§ Prompt
What is needed is an exact transcription of every record.

§ Provided data
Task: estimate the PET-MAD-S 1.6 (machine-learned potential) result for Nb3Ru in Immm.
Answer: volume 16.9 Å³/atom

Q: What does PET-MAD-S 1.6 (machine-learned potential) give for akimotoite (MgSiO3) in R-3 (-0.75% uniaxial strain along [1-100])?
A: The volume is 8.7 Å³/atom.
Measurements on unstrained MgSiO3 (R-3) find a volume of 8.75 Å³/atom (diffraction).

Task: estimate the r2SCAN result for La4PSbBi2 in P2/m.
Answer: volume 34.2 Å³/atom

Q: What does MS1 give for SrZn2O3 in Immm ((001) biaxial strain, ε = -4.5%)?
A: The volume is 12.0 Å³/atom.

§ Answer to this task
Task: estimate the PET-MAD-S 1.6 (machine-learned potential) result for Nb3Ru in Immm.
Answer: volume 16.9 Å³/atom

Q: What does PET-MAD-S 1.6 (machine-learned potential) give for akimotoite (MgSiO3) in R-3 (-0.75% uniaxial strain along [1-100])?
A: The volume is 8.7 Å³/atom.
Measurements on unstrained MgSiO3 (R-3) find a volume of 8.75 Å³/atom (diffraction).

Task: estimate the r2SCAN result for La4PSbBi2 in P2/m.
Answer: volume 34.2 Å³/atom

Q: What does MS1 give for SrZn2O3 in Immm ((001) biaxial strain, ε = -4.5%)?
A: The volume is 12.0 Å³/atom.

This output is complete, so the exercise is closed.